I have recently been asked to explain the difference between a “stepped-up basis” in value and “reassessment” relating to the gift or inheritance of real property.

Stepped-Up Basis

A “stepped-up basis” is a “capital gain” tax issue. Any property that you acquire has a basis or value regardless of whether you get title by purchase, gift or inheritance.

When you purchase a property, the basis or value is generally the purchase price. When you acquire a property by gift or inheritance, the basis or values are determined differently.

When you resell a property, you make a profit, post a loss or break even. If you make a profit, then you sold the property for more than its original basis and that profit is generally subject to a “capital gain” tax.

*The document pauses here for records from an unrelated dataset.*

YInB2N4 (Cm); DFT-PBE; softest optical mode frequency at q = 0 (negative if unstable) 68.98 cm⁻¹
alpha-SnO (P4/nmm); PBE+D3; softest optical mode frequency at q = 0 (negative if unstable) 103.0 cm⁻¹
WMoSe4 (tungsten molybdenum selenide) (P-6m2), +2% biaxial strain in the (0001) plane, other dimensions held; PBE+D3(BJ); softest optical mode frequency at q = 0 (negative if unstable) 25.60 cm⁻¹
CdZnS2 (cadmium zinc sulfide) (P-4m2); MACE-MPA-0 (machine-learned potential); softest optical mode frequency at q = 0 (negative if unstable) 67.86 cm⁻¹
ZrS2, sheet; DFT-PBEsol; softest optical mode frequency at q = 0 (negative if unstable) 88.87 cm⁻¹
Sc3AlN4 (scandium aluminum nitride) (P4/mmm), +1.2% uniaxial strain along [110]; PET-OMAD-S+D3(BJ) (machine-learned potential); softest optical mode frequency at q = 0 (negative if unstable) 77.46 cm⁻¹
Pb3HfTi2O9 (Cmmm); SevenNet-l3i5+D3(BJ) (machine-learned potential); softest optical mode frequency at q = 0 (negative if unstable) -178.2 cm⁻¹
Al2AsSb (R3m); PET-MAD-S 1.6 (machine-learned potential); softest optical mode frequency at q = 0 (negative if unstable) 46.81 cm⁻¹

Sn4P5N3 in R3 / WC (remark: doubtful: it includes the strain energy of another functional's geometry) / enthalpy of mixing ΔH_mix from the Pa-3 end members SnN2 and SnP2: 70.07 meV/atom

Calculated properties

PET-MAD predicts that the La2Rh2Ga(11-1) surface [C2/c] has a non-dissociative N2 adsorption energy for structures optimised and evaluated with a machine-learning interatomic potential of -1.45 eV.
PET-MAD predicts that the NdMg2Ni(010) surface [Cmcm] has a non-dissociative N2 adsorption energy for structures optimised and evaluated with a machine-learning interatomic potential of -1.59 eV.
PET-MAD gives the ZrMoRu2P2(120) surface [Pmn2_1] a non-dissociative N2 adsorption energy for structures optimised and evaluated with a machine-learning interatomic potential of -0.90 eV.
PET-MAD gives the TiNiSi-type ScRuSi(101) surface a non-dissociative N2 adsorption energy for structures optimised and evaluated with a machine-learning interatomic potential of -1.31 eV.
PET-MAD gives the ThRhSb2(101) surface [P4/nmm] a non-dissociative N2 adsorption energy for structures optimised and evaluated with a machine-learning interatomic potential of -0.65 eV.
PET-MAD predicts that the (11-21) surface of Y3CuAg2In3 [P-62m] has a non-dissociative N2 adsorption energy for structures optimised and evaluated with a machine-learning interatomic potential of -0.85 eV.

| Crystal | Space group | Case | Theory | net magnetization [μB per atom] |
|---|---|---|---|---|
| PbReF6 | R-3m, No. 166 | - | GGA-PBEsol | 0.4 |
| BaCaMnO4 | I4mm, No. 107 | under uniaxial strain of +1.5% in the [001] direction | r2SCAN+rVV10 | 0.0 |
| BaIrPtO6 | P312 | -0.5% biaxial strain in the (0001) plane | r²SCAN | 0.3 |
| RbVS2 | R-3m, No. 166 | - | GGA-PBEsol | 0.5 |
| Fe2P2O7 | P21/c | - | AM05 | 0.7 |
| LiMgFeO3 | Imm2, No. 44 | - | HSE | 0.0 |
| InMnVF6 | P-31c | - | GGA-PBEsol | 0.8 |
| GdYO4 | Cm, No. 8 | fixed LuYO4 cell | HSE | 1.2 |
| Pt10NiPd | C2/m, No. 12 | - | GGA-PBEsol | 0.0 |
| Rb4OsO4 | C2/m, No. 12 | - | GGA-PBEsol | 0.2 |
| Mn2AlB2 MAB phase | Cmmm, No. 65 | (001)-plane biaxial strain: +2.4% | r²SCAN | 0.2 |
| CoNiAgCu | Pmm2, No. 25 | - | GGA-PBEsol | 0.5 |
| PuB12 | Fm-3m, No. 225 | under uniaxial strain of +1% in the [001] direction | HSE | 0.4 |
| Mn2GeCl6 | C2/m, No. 12 | parallel spin alignment | CAM-B3LYP | 1.1 |
| Co7Al2 | P-3m1, No. 164 | ferromagnetic order | GGA-PBEsol | 1.1 |
| W2Co3Al | P4/mmm, No. 123 | fixed Ti2Co3Al cell | r²SCAN | 0.9 |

This article only concerns properties acquired by gift or inheritance.

1Inherited Property.

Property that is inherited generally gets a “stepped-up basis” in value. A stepped-up basis means that if you inherit property, the new tax basis of the property is its value on the date of death.

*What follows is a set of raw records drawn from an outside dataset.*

Compound, Space group, System, measured, Theory, Remark, Result
bcc Rb, -, -, "plasma energy = 3.65 eV (from optical plasma edge, core polarisation neglected)", PBEsol+D3(BJ), -, N(E) within ~0.4 eV of EF 0.881 states/eV per atom; orientationally averaged unscreened plasma frequency 3.908 eV; ρ × λ (directional average) 23.40 10⁻¹⁶ Ω m²
Pb2HfZrO6, Pmm2, -, -, DFT-r2SCAN, -, atomic volume 14.5 A^3/atom
Al7P6As, "Cm, No. 8", "neutral Al monovacancy (V_Al) (site 3 of 7), 42-atom host supercell", -, DFT-HSE06, doubtful, net magnetic moment of the simulation cell (spin only) 3 Bohr magnetons
SnZrGe2Si2N8, "Pm, No. 6", "neutral antisite Si on the Ge sublattice (Si_Ge) (site 2 of 2), vs. pure elements, 28 atoms/cell", -, AM05, doubtful: it includes the strain energy of another functional's geometry, defect formation energy -2.06 eV
Sn2Si3, C2/m, "Al substituting for Sn (next to 1 Si and 3 Sn), 1 in 12", -, PET-MAD-S 1.6 (machine-learned potential), -, substitution energy E_sub -0.23 eV
Ga2AlPAs2, "P3m1, No. 156", "(11-20)-oriented surface, 8.0-Å-thick slab", -, PBE+D3(BJ), -, E_vac − E_VBM 5.15 eV
Hf4CN2, "I-4m2, No. 119", "Sn atom occupying a Hf lattice site (Sn_Hf) (4-fold site), sublattice concentration 1/20", -, r2SCAN+D3(BJ)-ATM, -, N(E) within ~0.4 eV of EF 0.397 states/eV per atom
ReCoSi2, "P21, No. 4", "(001)-oriented surface, 14.0-Å-thick slab", -, DFT (LDA), -, N(E) within ~0.2 eV of EF 0.628 states/eV per atom
TeS2, "C2, No. 5", -, -, rSCAN, doubtful: it includes the strain energy of another functional's geometry, ΔH_mix from the P3121 end members S and Te 47.55 meV atom⁻¹
Bh-ordered CoPt, -, -, -, MACE-MPA-0 (machine-learned potential), -, B0 231 GPa
Ta3TiC4, "Pm-3m, No. 221", -, -, r2SCAN+SOC, -, N(E) within ~0.4 eV of EF 0.292 states/eV per atom
Ni2Pt4GeSi5, "Pm, No. 6", -, -, DFT-r2SCAN, -, calculated band gap 0.00 eV
Hf2ZrMoPb2, "Immm, No. 71", "(001)-oriented surface, 22.7-Å-thick slab", -, DFT-PBE, -, calculated band gap 0.00 eV
cubic CoSe2, -, "(001)-oriented surface, 8.8-Å-thick slab", -, DFT-PBE, -, magnetic moment per atom 0.14 μB per atom
D1a WNi4, -, "(110)-oriented surface, 4.0-Å-thick slab", -, vdW-DF, -, work function φ 4.04 eV
beta-MnO2, "P42/mnm, No. 136", -, ordered moment = 2.34 μB (for Mn), DFT-PBEsol, -, N(E) within ~0.4 eV of EF 0.277 states/eV per atom; maximum local spin moment 2.425 Bohr magnetons
FeB-type TiSi, -, "(100)-oriented surface, 12.9-Å-thick slab", -, DFT-PBE, -, N(E) within ~0.2 eV of EF 0.525 states/eV per atom
TaCo2Ag, "P4/mmm, No. 123", "vanadium atom occupying a Ta lattice site, 25% V-doped", -, SCAN, -, N(E) within ~0.4 eV of EF 0.569 states/eV per atom
LuInAsCl, -, "neutral antisite As on the In sublattice (As_In) in a sheet, vs. pure elements, 36 atoms/cell", -, DFT-PBE, doubtful: it includes the strain energy of another functional's geometry, defect formation energy 1.41 eV
SnBiSbTe4, "R3m, No. 160", "isolated sheet, 2 layers thick", -, optB88-vdW, doubtful, E_vac − E_VBM 4.81 eV
CdSnP2, "P3m1, No. 156", "(11-20)-oriented surface, 6.2-Å-thick slab", "CdSnP2 (chalcopyrite, I-42d): electron affinity = 4.41 eV", DFT-PBEsol, -, CBM depth below vacuum 5.15 eV
Mg2SnSiN4, "I-4, No. 82", -, -, DFT-PBE, -, single-crystal elastic constant C13 122.1 GPa; single-crystal elastic constant C33 182.9 GPa; single-crystal elastic constant C44 122.3 GPa; Hill-averaged Poisson ratio 0.272; aggregate compressional wave velocity VP 7.696 km/s; transverse elastic wave velocity in the polycrystal 4.306 km/s
SrAu2, "P6/mmm, No. 191", "(11-20)-oriented surface, 4.8-Å-thick slab", -, DFT-PBE, -, surface energy 0.70 J/m2
Mg6CdZnO8, "P4/mmm, No. 123", "neutral antisite Zn on the Mg sublattice (Zn_Mg) (site 2 of 3), vs. pure elements, 32 atoms/cell", -, PET-OMat-S (machine-learned potential), -, defect formation energy 2.76 eV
MgIn2GeO6 in P-6m2, no. 187; PET-OMAD-S+D3(BJ) (machine-learned potential); volume: 11.7 Å³ per atom
Li2AgBi in F-43m, no. 216, +1% [001] uniaxial strain; DFT (r2SCAN); calculated band gap: 0.00 eV
RuCo2PtSi8 in P4/mmm; DFT (PBEsol); volume: 13.8 Å³ per atom
SnSSe in P6_3mc, no. 186; PBE0@PBE; calculated smallest direct gap: 2.298 eV
lutetium tantalate in P-4m2, no. 115; rSCAN; volume: 11.1 Å³ per atom; vs lab value: LuTaO4 (P2/c): volume 11.92 Å³/atom (diffraction)
SbGaAs2 in P3m1, no. 156; PBE+D3(BJ); volume: 27.8 Å³ per atom
TaN in P63/mmc, on the lattice of MoN; WC (remark: doubtful); mean Fermi velocity: 4.930 10⁵ m/s
Mg2STe in P3m1, no. 156; DFT (PBEsol); calculated smallest direct gap: 1.427 eV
With r2SCAN+rVV10, we obtain for SiSe2 (space group P21/c) a volume of 27.1 Å³ per atom. In experiments on SiSe2 (Ibam), the volume is 28.28 Å³/atom (diffraction). Calculations on Al7Ta16SbO48 (space group Fmmm) (no spin) with r2SCAN yield a volume of 10.9 Å³ per atom.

For example, assume that a daughter inherits a residence worth $410,000.00 at her mom’s death. Her mom originally paid only $10,000.00 for the property in 1960. The daughter gets a “stepped-up basis”, which means that the new tax basis would be the value of the property on the date of mom’s death.

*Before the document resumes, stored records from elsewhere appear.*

DFT results

AgInVF₆ (space group F4̄3m, cubic)
functional: LDA+U
net spin moment: 0.1 μ_B/atom

Mn₃Co₄Pt (space group P4̄m2, tetragonal)
functional: rev-vdW-DF2
net spin moment: 0.3 μ_B/atom

CrAl2 (space group Pnma), spins alternating (010) planes
functional: LAK
net spin moment: 0.0 μ_B/atom

HfFe₄Ag (space group F4̄3m, cubic)
functional: DFT (PBEsol)
net spin moment: 1.1 μ_B/atom

Mn₃Pt₄Ni (space group Cmmm, orthorhombic), +2.4% uniaxial strain parallel to [100]
functional: DFT (PBEsol)
net spin moment: 0.0 μ_B/atom

Co₂Pt (space group Cmcm, orthorhombic), -3.6% uniaxial strain parallel to [100]
functional: r2SCAN+rVV10
net spin moment: 1.4 μ_B/atom

MnPtCo₃Ni₃ (space group Amm2, orthorhombic)
functional: rMS-RPBEl
net spin moment: 1.4 μ_B/atom

Zr2MnIr2CoAl2 (space group P-4m2)
functional: DFT (PBEsol)
remark: doubtful
net spin moment: 0.0 μ_B/atom

FePd₅Sb (space group P4/mmm, tetragonal), -2.25% uniaxial strain parallel to [110]
functional: HSEsol
net spin moment: 0.0 μ_B/atom

RaMnSeO₆ (space group P312, trigonal), P = 6 GPa
functional: hybrid DFT (HSE06)
net spin moment: 0.3 μ_B/atom

Mg2Cu3Si-type Mn₂Co₃Ge, (112̄0) biaxial strain, ε∥ = -1.5%, ε⊥ = 0
functional: r2SCAN+rVV10
net spin moment: 2.1 μ_B/atom

Sc₃RhCo₂ (space group I4/mmm, tetragonal), I4/mmm-type order, 56% pairs of dissimilar atoms
functional: DFT (r2SCAN)
net spin moment: 0.1 μ_B/atom

Co₅Ni₃Pt₂ (space group Amm2, orthorhombic)
functional: HISS
net spin moment: 1.4 μ_B/atom

CoFe₃Ni₄ (space group P4/mmm, tetragonal), [100]–[001] shear strain: +4.5%
functional: DFT (PBEsol)
remark: doubtful
net spin moment: 1.5 μ_B/atom

V₃As₂ (space group P4/m, tetragonal)
functional: TM
net spin moment: 0.2 μ_B/atom

CeAuOS (space group Cmme, orthorhombic)
functional: OFR2
remark: doubtful: the run may have ended in a false, metastable or unconverged electronic or spin state
net spin moment: 0.2 μ_B/atom

Nb2CrFe3 (space group P63/mmc)
functional: DFT (r2SCAN)
remark: doubtful
net spin moment: 0.9 μ_B/atom

MnPd (space group P4/mmm, tetragonal)
functional: DFT (PBEsol)
remark: not the ground state
net spin moment: 2.2 μ_B/atom

Ti₂FeIr₂CuGa₂ (space group P4̄m2, tetragonal), P4̄m2-type order, 67% pairs of dissimilar atoms
functional: DFT (r2SCAN)
net spin moment: 0.2 μ_B/atom

ordered Ta₀.₅Nb₀.₅Co₂ (space group P6₃mc, hexagonal)
functional: DFT (PBEsol)
net spin moment: 0.1 μ_B/atom

Pb₄MnSe₂Te₃ (space group I4mm, tetragonal), (001) biaxial strain, ε∥ = +2.4%, ε⊥ = 0
functional: DFT (PBEsol)
remark: not the ground state
net spin moment: 0.5 μ_B/atom

Fe₂CoPdNi₄ (space group P4/mmm, tetragonal), fixed Fe₂PtPdNi₄ cell
functional: DFT-LDA
net spin moment: 1.3 μ_B/atom

TiFe₂AlO₆ (space group P4/mmm, tetragonal)
functional: DFT (r2SCAN)
net spin moment: 0.8 μ_B/atom

BaFeSeO6 (space group C2), spins up-down-up-down
functional: hybrid DFT (HSE06)
net spin moment: 0.0 μ_B/atom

When the daughter resells the property, she will only owe a tax on the gain in excess of $410,000.00. She will not owe any tax on the difference between the original purchase price paid by mom and the value at date of death.

If you inherit property and later resell it, you will pay “capital gain” tax based only on increases in value in excess of the value at date of death.

 2.  Gifted Property.

If a property is gifted during the owner’s lifetime, then the beneficiary does not get a “stepped-up basis” in value. This means that the beneficiary will owe a “capital gain” tax on sale based on the amount originally paid by the grantor.

For example, assume a mom deeds the same residence to her daughter one week before her death. The daughter does not get the “stepped-up basis” because the property was not inherited.

When the daughter sells the property, she will owe a capital gain tax on $400,000.00 in gain ($410,000.00 (value at mom’s death) minus $10,000.00 (mom’s original purchase price) = $400,000.00) in addition to any gain in excess of $410,000.00.

In other words, if you are gifted property during the grantor’s life and later resell it, you will pay “capital gain” tax on all amounts in excess of the original purchase price.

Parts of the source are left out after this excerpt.